Using Business Context to Answer the Five Main Questions of Data Security

Collaboration tools have sped up the flow of work for modern enterprises but have also exposed them to new security risks. Here’s the conundrum: how do you make the best use of these powerful tools while also maintaining the utmost in data security?

Tackling this challenge requires a deeper understanding of the data you have and that employees are using. You need to understand:

  • What data do I have?
  • Who owns the data?
  • How sensitive is the data?
  • How is it used?
  • What is the value of storing the data?

While securing critical assets is (or at least should be) a top priority for any organization, collaboration security is one often-overlooked aspect. And to spot collaboration tool-related incidents, you must have an understanding of the business context of every single interaction.

What data do I have?

This is the key question to start with. What data do you have in Google Drive, Slack and other collaboration tools? You don’t know what you don’t know. The creator and the content manager may be people you’ve never met and who are in a different location. If you’re the security lead, you don’t know that you need to protect the information because you don’t know it exists.

Who owns the data?

This is the second important question. Once you know who owns it, then you can perhaps communicate with them and figure out what’s being done with that data. Because if it’s not your data, if you’re not familiar with that specific business process or owner – you’re not familiar with the data and can’t take action.

What can happen with organizations is that they don’t want to revoke access to certain assets for someone – because if they do that and it turns out the person does need access to those assets, that cuts into efficiency and productivity.
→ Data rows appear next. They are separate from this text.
SnTiS<sub>2</sub>Se<sub>2</sub> in Cm / r2SCAN+rVV10 / calculated band gap 0.00 eV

Simulation summary

We ran r2SCAN+rVV10 on Ag1 P2 S6 Sc1 in P-31c and found that its formation enthalpy is -0.79 eV per atom.
We ran r2SCAN with HSE06 band edges on a silicon interstitial in Ba3 Ca1 Si2 in Ibam (remark: further charges may be stable) and found that its transition level (-1/+1) above Ev is 0.24 eV and its transition level (-1/+1) below Ec is 0.10 eV.
When the (100) surface of AlTiN2 in P4/mmm (ending in half a plane of AlN over TiN) is calculated with r2SCAN, the mean tensile surface stress (τ11 + τ22)/2 is 0.6 N/m.
When beryllium incorporated on the boron sublattice in B2 Ba1 Se4 in Cc (Wyckoff site 4a, x = 0.08, y = 0.48, z = 0.91) is calculated with r2SCAN+rVV10 with HSE06 band edges (remark: further charges may be stable), the zero-phonon line energy E_ZPL for capture of an electron by the defect with charge 0 is 2.25 eV, the Franck-Condon shift dFC for capture of an electron by a center of charge 0 is 0.73 eV, the avg. phonon energy (e⁻ capture at q = 0) is 31 meV, the HR factor S, lower limit (e⁻ capture, charge state 0) is 23.8, the classical barrier for electron capture by multiphonon emission at a center of charge 0 is 0.79 eV and the Eem (radiative e⁻ capture, initial charge 0) is 1.52 eV.
When fluorine incorporated on the selenium sublattice in silicon diselenide (SiSe2) in I4/mcm is calculated with r2SCAN+rVV10 with HSE06 band edges, the donor level (0/+1) above Ev is 0.60 eV, the donor level (0/+1) below Ec is 1.90 eV, the acceptor level (-1/0) above Ev is 1.75 eV and the acceptor level (-1/0) below Ec is 0.75 eV.
We ran HSE06 on lanthanum incorporated on the hafnium sublattice adjacent to yttrium incorporated on the hafnium sublattice in HZO (HfZrO4) in Pc (ordered alloy) and found that its metastable acceptor level (-1/0) above Ev is 1.40 eV, its metastable acceptor level (-1/0) below Ec is 4.18 eV, its metastable double acceptor level (-2/-1) above Ev is 0.92 eV and its metastable double acceptor level (-2/-1) below Ec is 4.67 eV.
We ran r2SCAN on the (100) surface of In8 Mg1 in I4/mmm (top layer half a layer of MgIn2, then 3 In) and found that its γ_surf is 0.43 J/m^2.
When aluminum incorporated on the boron sublattice adjacent to a nitrogen antisite on the boron site in h-boron nitride is calculated with PBE0, the double donor level (+1/+2) above Ev is 1.00 eV and the donor level (0/+1) above Ev is 2.63 eV.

Computed values

With PBEsol, we obtain for a Sc atom occupying a Lu lattice site (ScLu) (site 2 of 2) in lutetium tantalum niobium oxide Lu2TaNbO8 [#3] (1 of 4 replaced) a calculated largest eigenvalue gap in the neighborhood of the Fermi level of 3.689 eV and a calculated HOMO-LUMO gap of 3.689 eV.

DFT results

We ran PET-OMat-S (machine-learned potential) on hexagonal AlZn₂Y₃Mg₃ (P-62m) (remark: doubtful: it relaxed to a cell whose proportions differ from the given one's by over 8%) and found that its volume is 23.1 Å³/atom.
We ran r2SCAN on tetragonal SnCaS₂ (P4/mmm) and found that its volume is 23.9 Å³/atom.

Simulation summary

At the r2SCAN+D3(BJ) level, a (001)-oriented Ba2HfO4 surface (space group I4/mmm, tetragonal) (slab thickness = 20.0 Å) shows a VBM depth below vacuum of 3.84 eV. At the HSE06 level, a (001)-oriented Ca2FeN2 surface (space group C2/m, monoclinic) (slab thickness = 22.5 Å) (remark: not the ground state; doubtful) shows a VBM depth below vacuum of 2.10 eV. According to HSE06, a (11-20)-oriented CdInAsS surface (space group R3m, rhombohedral) (slab thickness = 10.6 Å) has a VBM depth below vacuum of 5.74 eV. At the PBEsol+D3 level, a (010)-oriented Ca2SnSe4 surface (space group Pbam, orthorhombic) (slab thickness = 17.5 Å) shows a VBM depth below vacuum of 5.15 eV. According to HSE12s, the (11-20) surface of RbLiPdF6 (space group P312) (7.9 Å film) has a VBM depth below vacuum of 8.45 eV. According to r2SCAN+rVV10, a (11-20)-oriented BaFeO6I surface (space group P312, trigonal) (slab thickness = 7.9 Å) (remark: not the ground state) has a VBM depth below vacuum of 6.20 eV. At the r²SCAN level, a (11-20)-oriented Sc2SiSe surface (space group R-3m, rhombohedral) (slab thickness = 3.8 Å) shows a VBM depth below vacuum of 4.48 eV. According to LDA, a thin (010)-oriented layer of CuGeSiP3 (thickness t ≈ 8 Å (ordered-cell indices), As substitution at the outermost P sites) has a VBM depth below vacuum of 5.19 eV. According to HSE06, a (101)-oriented SnGeSe4 surface (space group P-42c, tetragonal) (slab thickness = 15.1 Å) has a VBM depth below vacuum of 5.75 eV. When Ge2SSe (alloy, Pnma) is measured, the ionisation energy is 5.6 eV (XPS). At the LDA level, a two-dimensional structure of Ge2SSe (space group Pmc21, orthorhombic) (2-layer) (remark: doubtful) shows a VBM depth below vacuum of 4.72 eV. At the rVV10 level, a two-dimensional structure of TaWReS6 (space group Cm, monoclinic) (number of layers: 1) shows a VBM depth below vacuum of 5.81 eV. According to rVV10, a sheet of Ti2TeSe6 (space group C2/m) (2 layers) has a VBM depth below vacuum of 5.52 eV. According to HSE06, a (010)-oriented La6PtSe5 surface (space group C2/m, monoclinic) (slab thickness = 6.4 Å) (remark: doubtful: this k-mesh is coarse for a metal) has a VBM depth below vacuum of 2.82 eV. At the r2SCAN+D4 level, a (001)-oriented LiGaSi2O6 clinopyroxene surface (space group C2/c, monoclinic) (slab thickness = 9.9 Å) shows a VBM depth below vacuum of 6.58 eV. At the PBEsol level, a (010)-oriented KSnH surface (space group P21/m, monoclinic) (slab thickness = 9.2 Å) shows a VBM depth below vacuum of 3.09 eV. At the PBEsol level, a (110)-oriented Ba2CdAsBi surface (space group Cmc21, orthorhombic) (slab thickness = 13.7 Å) shows a VBM depth below vacuum of 2.67 eV.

formula  space group  system  functional  remark  surface energy σ [J/m²]
monoclinic Rb2WF4Cl2(010)  #12  6.2 Å thick  PET-MAD-S 1.6 (machine-learned potential)  -  0.4
monoclinic Mo3Al8(100)  #12  4.5 Å thick  r2SCAN+SOC  -  2.3
trigonal Hf2ZrC2N(11-20)  #164  6.5 Å thick  HSE  doubtful: it includes the strain energy of another functional's geometry  3.5
orthorhombic Ca2GeP2(100)  #36  7.6 Å thick  PBEsol+D3(BJ)  doubtful: it includes the strain energy of another functional's geometry  1.1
Computed values

Compound, System, Functional, Remark, Activation energy for molecular desorption from the Arrhenius equation at 250 °C [eV], Base-10 logarithm of the Arrhenius A factor for non-dissociative desorption in s⁻¹ at 250 °C, Base-10 logarithm of the rate constant for desorption of the intact molecule in s⁻¹ at 150 °C, Base-10 logarithm of the rate constant for desorption of the intact molecule in s⁻¹ at 250 °C, Base-10 logarithm of the rate constant for desorption of the intact molecule in s⁻¹ at 350 °C
amorphous SiO₂ with 4.1×10¹⁴ OH/cm², "trichloro(cyclopentadienyl)hafnium adsorbed on a full inhibitor layer of acetic acid (bound by AcOH + OH* → C2H3O2* + H2O; 3.4 per nm²), less one molecule per cell,, cell footprint 1.45 nm²", transition-state theory on r2SCAN+rVV10, not checked against measurements; one patch of a glass that a learned potential made; the slab has a lower form; with estimated vibrations, 0.90, 17.8, 7.1, 9.2, 10.6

Simulation summary

1. bare alpha-Al$_{2}$O$_{3}$ (0001), surface O atom (bonded to 5 Al; 2.1 Å below the adsorbate-free surface's top heavy atom; one of 3 alike) beside reacted GeCl4 (split into Cl3Ge (on Al and O) and Cl (on Al)), adsorption density 0.73 nm⁻²: r²SCAN+rVV10 (remark: other products may be lower) shortest O–Al bond length 1.88 angstrom, maximum bond distance r$_{max}$(O–Al) 2.24 angstrom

Calculated properties

Calculations on AgMg2GaTe4 [I-42m] (at 300 K) with r²SCAN+rVV10 yield a lattice thermal conductivity along the a axis of 2.6 W m⁻¹ K⁻¹, a b-direction phonon thermal conductivity kph of 2.6 W m⁻¹ K⁻¹ and a κ_lat (c axis) of 2.5 W m⁻¹ K⁻¹. With r²SCAN, we obtain for α-tungsten monoboride [I41/amd, No. 141] (300 K) (remark: metallic, and in good metals electrons carry most of the heat; the lattice part leaves out scattering by electrons, so may be too high) an electronic thermal conductivity from the Wiedemann–Franz law at 300 K of 49 W m⁻¹ K⁻¹, a lattice thermal conductivity along the a axis of 33 W m⁻¹ K⁻¹, a b-direction phonon thermal conductivity kph of 33 W m⁻¹ K⁻¹ and a κ_lat (c axis) of 24 W m⁻¹ K⁻¹. Measurements on it find a thermal conductivity of 46.89 W/(m K). With r²SCAN, we obtain for europium stannate [Fd-3m, No. 227] a first moment of the normalized europium partial phonon density of states of 131 cm⁻¹, a first moment of the normalized tin partial phonon density of states of 217 cm⁻¹ and a first moment of the normalized oxygen partial phonon density of states of 423 cm⁻¹. With r²SCAN, we obtain for ordered Hg0.25Cd0.75S [P-43m, No. 215] a hole polaron binding energy (Fröhlich model) of 40 meV and a large-polaron binding energy for electrons of 16 meV. Calculations on Sr2Sn [Pnma, No. 62] with HSE06 with spin–orbit coupling yield an intrinsic thermopower at 300 K of -235 μV/K, an intrinsic thermopower at 600 K of -195 μV/K and an intrinsic thermopower at 900 K of -204 μV/K. Calculations on Y3Mg7Ru [P63/mmc, No. 194] with r²SCAN (remark: without LO-TO splitting) yield a maximum zone-center phonon frequency (no LO-TO splitting) of 325 cm⁻¹. With r²SCAN with spin–orbit coupling, we obtain for Se2S [P1, No. 1] (remark: The undoped crystal's own electrons and holes change the coefficient by 10 μV/K or more up to 10¹⁸ per cm³ at 900 K, and the second set's often at heavier doping and lower temperature too. Those values hang on the gap, and on giving electrons and holes the same relaxation time. r2SCAN usually makes a gap too narrow. HSE06 gives these bands a gap of 1.95 eV) a Seebeck coefficient α (undoped, direction of maximum σ, T = 900 K) of -677 μV/K, an undoped Seebeck coefficient along the second-best conducting direction at 900 K of -568 μV/K and a 900 K undoped thermopower along the axis of third-highest σ of 273 μV/K. Calculations on Li2In2SiS6 [Cc, No. 9] with r²SCAN yield an explicit (electron-phonon) part of the temperature derivative of the energy gap at 300 K of -0.86 meV/K, a constant-volume zero-point band-gap renormalisation of -203 meV and a fixed-lattice el-ph ΔEg(300 K) including ZPR of -377 meV.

{"compound": "monoclinic HfO2", "space_group": "P21/c", "system": "interstitial Mo, charge +3, spin 1/2, about C1 symmetry, nucleus: Mo with 7 O at 2.03 to 2.29 Å and 1 Hf at 2.50 Å, part of the defect and with the most spin", "method": "HSE06", "remark": "not checked against measurements; the sign means little, as η is near 1", "quadrupole coupling constant e²qQ/h of ⁹⁵Mo [MHz]": -9.05, "asymmetry of the EFG tensor": 1}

Simulation summary

We ran G0W0 from r2SCAN (with r2SCAN's spin-orbit coupling added) on trigonal AsBeCl3Mg2 (P-3m1, no. 164) and found that its calculated least direct gap by G0W0 with spin-orbit coupling is 3.13 eV and its calculated excess of the least direct gap over the band gap by G0W0 with spin-orbit coupling is 0.63 eV. We ran G0W0 from r2SCAN (with r2SCAN's spin-orbit coupling added) on tetragonal Ca4MgSe5 (I4/m, no. 87) and found that its calculated least direct gap by G0W0 with spin-orbit coupling is 4.30 eV and its calculated excess of the least direct gap over the band gap by G0W0 with spin-orbit coupling is 0.26 eV. When tetragonal HgLiS4TlZn (I-4, no. 82) is calculated with G0W0 from r2SCAN (with r2SCAN's spin-orbit coupling added), the calculated least direct gap by G0W0 with spin-orbit coupling is 1.90 eV and the calculated excess of the least direct gap over the band gap by G0W0 with spin-orbit coupling is 0.00 eV. When orthorhombic BeO2Zn (Pmc2_1, no. 26) is calculated with G0W0 from r2SCAN (with r2SCAN's spin-orbit coupling added), the calculated least direct gap by G0W0 with spin-orbit coupling is 5.29 eV and the calculated excess of the least direct gap over the band gap by G0W0 with spin-orbit coupling is 0.00 eV.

DFT results

- Sc2InAlGaN5 [Cm]: SCAN+rVV10 electron effective mass 0.58 m_e
- MgCdSi2P4 [I-4, tetragonal]: GLLB-SC electron effective mass 0.41 m_e
- Pb2CdSnS4 [R3m]: optB88-vdW electron effective mass 0.18 m_e
- AgCuAl2O4 [P-6m2]: TASK electron effective mass 0.93 m_e
- ZnCN2 [R-3m]: OFR2 electron effective mass 0.68 m_e
- BaAs2Sb [C2/m, monoclinic]: r2SCAN electron effective mass 0.33 m_e
- In5Sb3Te3 [Pmm2, orthorhombic]: r2SCAN (remark: doubtful: the gap is so narrow that the bands may be inverted) electron effective mass 0.06 m_e
- RbTlIn2Cl4 [P2/m, monoclinic]: r2SCAN (remark: doubtful) electron effective mass 0.42 m_e
- CaN6 [P21/m, monoclinic]: SCAN+rVV10 electron effective mass 1.21 m_e
- K2HfTeO6 [Fm-3m]: LDA electron effective mass 0.43 m_e
- Rb2TeO2F4 [I4/m, tetragonal]: r2SCAN electron effective mass 0.88 m_e
- AlVO4 [F-43m, cubic]: r2SCAN+D3(BJ)-ATM electron effective mass 3.38 m_e
- CsZnInF6 [P312, trigonal]: r2SCAN electron effective mass 0.61 m_e
- Al5As3Se3 [Pmm2, orthorhombic]: MS1 (remark: doubtful) electron effective mass 0.36 m_e
- Ba4Ge3O10 [I4/mmm, tetragonal]: r2SCAN electron effective mass 0.30 m_e
- Al4P2AsSb [R3m, rhombohedral]: LDA (remark: doubtful: the gap is so narrow that the bands may be inverted) electron effective mass 0.33 m_e
- BaPbWO6 [P312, trigonal]: MS1 electron effective mass 0.47 m_e
- Ag4HfTe3S [Cm, monoclinic]: LDA electron effective mass 0.27 m_e
- GaAl3P3Sb [P3m1]: TASK electron effective mass 0.20 m_e
- LuInS2 [R3m]: N12 electron effective mass 0.39 m_e
- Na2BiOF5 [I4mm, tetragonal]: PBEsol electron effective mass 0.84 m_e
- Ga3Al2P3As2 [R3m, rhombohedral]: r2SCAN+rVV10 electron effective mass 0.35 m_e
- GaVO4 [C2/m, monoclinic]: WC (remark: doubtful) electron effective mass 1.79 m_e
- BaMgSnSe4 [P4/nbm, tetragonal]: r2SCAN electron effective mass 0.34 m_e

Is the data sensitive? How sensitive?  

This is the main question organizations want an answer to. How do you know what is sensitive? It can be a subjective judgment call. And if the data is sensitive, is it sensitive in all contexts, or only some?

How is the data used?

Let’s say a manager has a meeting with an employee that’s related to marketing. This is the context – the value of the meeting – for the business. Once you know what the value of the event or interaction is, the value of the data and how it’s used, and what outcome it will have on the business, then you can determine the business risk of that data. What would be the business impact if this data were exposed to someone or leaked? If you don’t know how your data is being used, you can’t protect it effectively.

That’s why context is key. The factors for business context are personas and subject. For instance, if you’re talking with the stock exchange representative, you’re probably talking about your financial information. A second layer is the subject – of the meeting, the email, the select channel. These help you understand the context.

As addressed in a whitepaper by Google’s Dr. Anton Chuvakin and John Stone, “gaining visibility into your data processing supply chain is the starting point to understanding your risk and seeing appropriate controls that can ultimately be embedded and automated to help lower the risk.” This is something too often overlooked in traditional security approaches – with significant potential impacts, like what we saw with the Solar Winds breach.

What is the value of storing the data?

Data is critical to the success of any enterprise today. It has to be stored in an organized and secure manner. A company needs to ensure that all data in the system is available when needed for analysis – especially when it comes to companies subject to different types of regulatory compliance.

You don’t need to expose yourself to risk if the data isn’t valuable. It’s important to measure the usage/exposure of the data in comparison to your desired business outcomes. Due to the nature of the dynamic modern enterprise, in many organizations, employees and third-parties have permissions for/access to sensitive data – that they don’t need. Having the business context of every data asset will help you measure the business outcome.

The value of business context 

To answer all of these questions, you need business context. When you have a highly distributed enterprise – where information is spread across many SaaS platforms, different users and so on – you must get context in order to gain control. When it comes to things like phishing attacks and ransomware, it’s much easier to understand how to protect your information when you have context; you can’t do it otherwise.

Business context helps you understand which information is truly sensitive and private – like salary information – so you can protect it without keeping people from doing their jobs. Some organizations, for instance, might try to skirt the issue by blocking the ability to share files externally via Google or disabling the ability to add co-workers from different organizations to Slack. These organizations are prioritizing security over collaboration.

But you don’t have to choose between the two. For example, in a situation where you’re using business context, your system knows that Employee A typically works from 9:00 a.m. to 5:00 p.m. Pacific Time. But it also knows that A works with customer B in Spain and that activity took place on A’s work device at a time that would make sense in Spain’s time zone. The system can therefore look for the justification first to enable the action and allow A to continue working without being blocked.

Context strengthens security

Modern organizations need to be able to work together across departments and across time zones. Collaboration tools enable them to do so efficiently and productively, yet it also creates opportunities for threat actors due to security vulnerabilities that no one was aware of.

A vast amount of sensitive data is being created all the time, and it needs to be protected. The good news is that data can be protected effectively without hindering business progress. It happens by using context to answer the five main questions above.